FrequentPaths Syntax Elements - Teradata Vantage

Machine Learning Engine Analytic Function Reference

Product
Teradata Vantage
Release Number
9.02
9.01
2.0
1.3
Published
February 2022
Language
English (United States)
Last Update
2022-02-10
dita:mapPath
rnn1580259159235.ditamap
dita:ditavalPath
ybt1582220416951.ditaval
dita:id
B700-4003
lifecycle
previous
Product Category
Teradata Vantage™
OutputTable
Specify the name of the table where the function outputs the subsequences.
SeqPatternTable
[Optional] Specify the name of the table where the function outputs sequence-pattern pairs. For example, if a sequence has a partition value of "1" and contains 3 patterns with IDs 2, 9, and 10, for that sequence the function outputs the sequence-pattern pairs ("1", 2), ("1", 9), and ("1", 10).
PartitionColumns
Specify the names of the columns that comprise the partition key of the InputTable sequences.
TimeColumn
[Required when ItemColumn or ItemDefinition is specified.] Specify the name of the InputTable column that determines the order of items in a sequence. Items in the same sequence that have the same time stamp belong to the same set.
PathFilters
[Optional] Specify the filters to use on the InputTable sequences. Only InputTable sequences that satisfy all constraints of at least one filter are input to the function.
Each filter has one or more constraints, which are separated by spaces. Each constraint has this syntax:
constraint (item [symbol ...])
constraint Description
STW (start-with_constraint) First item set of sequence must contain at least one item.
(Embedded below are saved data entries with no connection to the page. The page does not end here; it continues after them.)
O 0.918 5.665 18.667
O 5.199 8.944 18.665
Si 1.417 9.069 18.855
O 8.354 2.88 19.074
Si 3.93 0.729 19.16
O 1.874 10.512 19.405
O 4.057 4.334 19.458
O 7.102 0.313 19.6
O 6.649 5.012 19.589
Si 5.151 5.536 19.565
O 9.13 5 19.917
O 0.375 8.533 19.962
Si 0.295 5.195 20.117
Si 7.775 3.953 20.234
O 4.769 0.972 20.516
O 1.223 3.944 20.668
Si 6.361 1.206 20.769
O 6.636 2.763 20.77
O 4.798 6.485 20.832
O 0.514 6.312 21.268
Si 0.225 7.875 21.429
O 8.186 4.153 21.831
O 4 8.75 21.984
Si 1.856 3.664 22.125
Si 4.993 7.457 22.084
O 9.161 8.216 22.055
O 6.784 0.528 22.196
O 2.787 2.331 22.252
O 6.546 7.849 22.256
O 1.365 8.383 22.453
O 2.801 4.872 22.64
O 2.356 10.752 22.604
O 9.228 1.43 22.807
Si 2.688 9.204 22.821
Si 7.872 8.383 22.999
Si 7.993 0.466 23.239
O 0.627 3.443 23.173
Si 2.768 1.129 23.337
O 4.526 6.691 23.431
O 7.607 9.912 23.417
Si 0.008 2.068 23.731
O 1.214 0.978 23.83
Si 3.689 5.397 23.857
O 4.775 4.326 24.415
O 8.157 7.599 24.41
O 2.975 8.933 24.404
O 7.497 0.988 24.725
O 3.692 1.322 24.678
O 7.275 3.605 24.957
O 2.712 5.779 25.088
O 9.673 2.4 25.166
Si 8.086 2.305 25.443
Si 5.997 4.448 25.442
O 6.477 5.992 25.676
Si 7.848 6.862 25.782
Si 2.526 8.881 25.921
Si 3.345 1.058 26.261
O 1.507 7.64 26.313
O 1.796 10.313 26.318
O 1.882 1.863 26.44
O 9.068 5.955 26.359
Si 2.051 6 26.536
O 5.526 3.87 26.896
O 3.835 8.559 26.871
O 7.926 2.316 27.115
O 7.545 7.888 27.085
O 7.3 10.596 27.358
W 9.396 5.531 28.236
W 1.792 2.192 28.297
W 7.091 0.84 28.493
W 4.251 4.358 28.506
W 4.078 6.997 28.522
W 6.454 9.099 28.494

For example, STW(c,d) requires first item set of sequence to contain c or d. Sequence "(a, c), e, (f, d)" meets this constraint because first item set, (a,c), contains c.

EDW (end-with_constraint) Last item set of sequence must contain at least one item.

For example, EDW(f,g) requires the last item set of the sequence to contain f or g. Sequence "(a, b), e, (f, d)" meets this constraint because last item set, (f,d), contains f.

CTN (containing_constraint) Sequence must contain at least one item.

For example, CTN(a,b) requires sequence to contain a or b. Sequence "(a,c), d, (e,f)" meets this constraint but sequence "d, (e,f)" does not.

Constraints in the same filter must differ. For example:
  • Valid: 'STW(c,d) EDW(g,k) CTN(e)'
  • Invalid: 'STW(c,d) STW(e,h)'
This syntax element specifies a separator and uses it in two filters:
PathFilters('Separator(#)', 'STW(c#d) EDW(g#k) CTN(e)', 'CTN(h#k)')
If you specify symbol, it applies to all filters. Default symbol: comma (,)
GroupByColumns
[Optional] Specify the names of the InputTable columns by which to group the InputTable sequences. If you specify this syntax element, the function operates on each group separately and copies each group_column to the output table.
ItemColumn
[Required if you specify neither ItemDefinitionColumns nor PathColumn.] Specify the names of the InputTable columns that contain the items.
PathColumn
[Required if you specify neither ItemDefinitionColumns nor ItemColumn.] Specify the name of the InputTable column that contains paths in the form of sequence strings. A sequence string has this syntax:
'[item [, ...]]'

In the sequence string syntax, you must type the outer brackets (bold). The sequence strings in this column can be created by the nPath function.

If you specify this syntax element, each item set can have only one item.

ItemDefinitionColumns
[Required if you specify neither ItemColumn nor PathColumn.] Specify the names of the index, definition, and item columns of the ItemDefinitionTable.
MinSupport
Determines the threshold for whether a sequential pattern is frequent. The minimum must be a positive real number.

If minimum is in the range (0,1], it is a relative threshold: If N is the total number of input sequences, the threshold is T=N*minimum. For example, if there are 1000 sequences in the InputTable and minimum is 0.05, the threshold is 50.

If minimum is in the range (1,+), it is an absolute threshold: Regardless of N, T=minimum. For example, if minimum is 50, the threshold is 50, regardless of N.

A pattern is frequent if its support value is at least T.

Because the function outputs only frequent patterns, minimum controls the number of output patterns. If minimum is small, processing time increases exponentially; therefore, Teradata recommends starting the trial with a larger value.—for example, 5% of the total sequence number if you know N and 0.05 otherwise.

If you specify a relative minimum and GroupByColumns, the function calculates N and T for each group.

If you specify a relative minimum and PathFilters, N is the number of sequences that meet the constraints of the filters.

MaxLength
[Optional] Specify the maximum length of the output sequential patterns. The length of a pattern is its number of sets.
Default: Maximum INTEGER value
MinLength
[Optional] Specify the minimum length of the output sequential patterns.
Default: 1
ClosedPattern
[Optional] Specify whether to output only closed patterns.
Default: 'false'